▸ TEXT PASSAGE:
- Opening Delimiter -

Forrest joined the Ku Klux Klan in 1867 (two years after its founding) and was elected its first Grand Wizard. The Klan, with Forrest at the lead, suppressed voting rights of blacks in the South through violence and intimidation during the elections of 1868. In 1869, Forrest had a change of heart and issued a letter ordering the dissolution of the Ku Klux Klan and the destruction of its costumes. He then withdrew from the organization. In the last years of his life, Forrest publicly denounced the Klan, insisted he had never been a member, and made a public speech in favor of racial harmony.

Tennessee governors must sign six proclamations throughout the year designating the following days of special observance: Robert E. Lee Day (January 19), Abraham Lincoln Day (February 12), Andrew Jackson Day (March 15), Confederate Decoration Day (June 3), Nathan Bedford Forrest Day (July 13) and Veterans’ Day (November 11). The law encourages the governor to invite the public to observe each day in schools and churches.

Meanwhile, State Representative London Lamar is sponsoring a bill this year to remove the Forrest Day designation. Lawmakers have debated for years on possibly moving the bust of Forrest that has sat inside the Tennessee Statehouse for decades. A state commission is scheduled to meet next month to address the bust.

- Closing Delimiter -

▸ WHAT YOU WILL DO: According to the text passage on Forrest and Tennessee's days of special observance, on what date does Nathan Bedford Forrest Day fall?

▸ INFORMATION:
- Opening Delimiter -

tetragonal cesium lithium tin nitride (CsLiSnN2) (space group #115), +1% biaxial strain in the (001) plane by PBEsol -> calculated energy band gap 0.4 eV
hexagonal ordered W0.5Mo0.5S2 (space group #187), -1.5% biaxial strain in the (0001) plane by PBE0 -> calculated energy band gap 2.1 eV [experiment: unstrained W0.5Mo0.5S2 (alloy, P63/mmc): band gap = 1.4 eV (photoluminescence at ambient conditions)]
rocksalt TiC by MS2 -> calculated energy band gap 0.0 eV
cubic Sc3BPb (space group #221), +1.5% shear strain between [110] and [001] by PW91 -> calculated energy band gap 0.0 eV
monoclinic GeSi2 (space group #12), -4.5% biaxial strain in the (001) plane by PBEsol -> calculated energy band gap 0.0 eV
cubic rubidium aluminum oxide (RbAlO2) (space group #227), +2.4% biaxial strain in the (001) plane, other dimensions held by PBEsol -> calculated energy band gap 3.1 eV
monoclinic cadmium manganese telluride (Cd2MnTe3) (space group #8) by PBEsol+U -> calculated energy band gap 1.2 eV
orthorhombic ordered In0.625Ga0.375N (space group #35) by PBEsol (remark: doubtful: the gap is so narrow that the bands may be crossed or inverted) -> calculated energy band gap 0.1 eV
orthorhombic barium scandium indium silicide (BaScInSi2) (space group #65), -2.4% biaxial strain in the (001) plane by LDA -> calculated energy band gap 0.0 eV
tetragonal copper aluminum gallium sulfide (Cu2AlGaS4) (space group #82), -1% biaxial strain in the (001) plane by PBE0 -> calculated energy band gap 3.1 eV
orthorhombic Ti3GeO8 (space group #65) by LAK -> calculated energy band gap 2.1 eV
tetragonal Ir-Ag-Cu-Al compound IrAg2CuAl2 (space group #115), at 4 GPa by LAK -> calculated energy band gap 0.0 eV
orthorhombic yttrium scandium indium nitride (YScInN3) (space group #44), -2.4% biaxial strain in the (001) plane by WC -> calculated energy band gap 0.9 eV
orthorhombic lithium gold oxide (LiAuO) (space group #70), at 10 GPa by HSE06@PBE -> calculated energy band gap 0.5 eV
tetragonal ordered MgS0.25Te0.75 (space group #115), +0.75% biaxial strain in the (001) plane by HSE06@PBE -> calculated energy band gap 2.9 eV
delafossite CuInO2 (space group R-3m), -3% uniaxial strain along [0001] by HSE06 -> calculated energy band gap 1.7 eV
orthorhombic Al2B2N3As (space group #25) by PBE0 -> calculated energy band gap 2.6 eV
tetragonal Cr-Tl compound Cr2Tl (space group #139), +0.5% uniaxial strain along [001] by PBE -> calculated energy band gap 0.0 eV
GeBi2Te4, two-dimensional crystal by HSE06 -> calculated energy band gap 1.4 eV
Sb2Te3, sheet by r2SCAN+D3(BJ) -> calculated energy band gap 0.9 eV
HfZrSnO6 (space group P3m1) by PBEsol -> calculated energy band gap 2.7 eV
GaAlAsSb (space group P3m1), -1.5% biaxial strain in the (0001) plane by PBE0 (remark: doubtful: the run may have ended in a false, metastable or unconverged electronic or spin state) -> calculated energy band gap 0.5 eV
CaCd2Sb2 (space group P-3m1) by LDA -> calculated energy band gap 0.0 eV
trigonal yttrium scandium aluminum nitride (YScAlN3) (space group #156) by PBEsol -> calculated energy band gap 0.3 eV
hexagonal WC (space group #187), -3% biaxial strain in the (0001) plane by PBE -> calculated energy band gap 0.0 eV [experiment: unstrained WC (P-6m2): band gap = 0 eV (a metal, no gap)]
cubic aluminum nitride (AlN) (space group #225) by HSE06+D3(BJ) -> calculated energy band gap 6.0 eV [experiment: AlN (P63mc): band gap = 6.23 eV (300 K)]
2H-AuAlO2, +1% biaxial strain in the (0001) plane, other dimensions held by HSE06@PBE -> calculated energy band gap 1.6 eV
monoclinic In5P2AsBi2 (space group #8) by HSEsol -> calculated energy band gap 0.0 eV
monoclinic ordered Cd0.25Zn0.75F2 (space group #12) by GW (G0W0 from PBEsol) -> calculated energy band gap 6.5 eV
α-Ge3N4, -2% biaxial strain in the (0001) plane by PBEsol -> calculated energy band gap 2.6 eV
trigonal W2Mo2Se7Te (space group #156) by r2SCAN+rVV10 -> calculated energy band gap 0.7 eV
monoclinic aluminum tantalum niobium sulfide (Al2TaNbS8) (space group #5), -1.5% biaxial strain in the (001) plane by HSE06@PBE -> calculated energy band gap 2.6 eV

- Closing Delimiter -

▸ ANSWER TO THE PROBLEM: July 13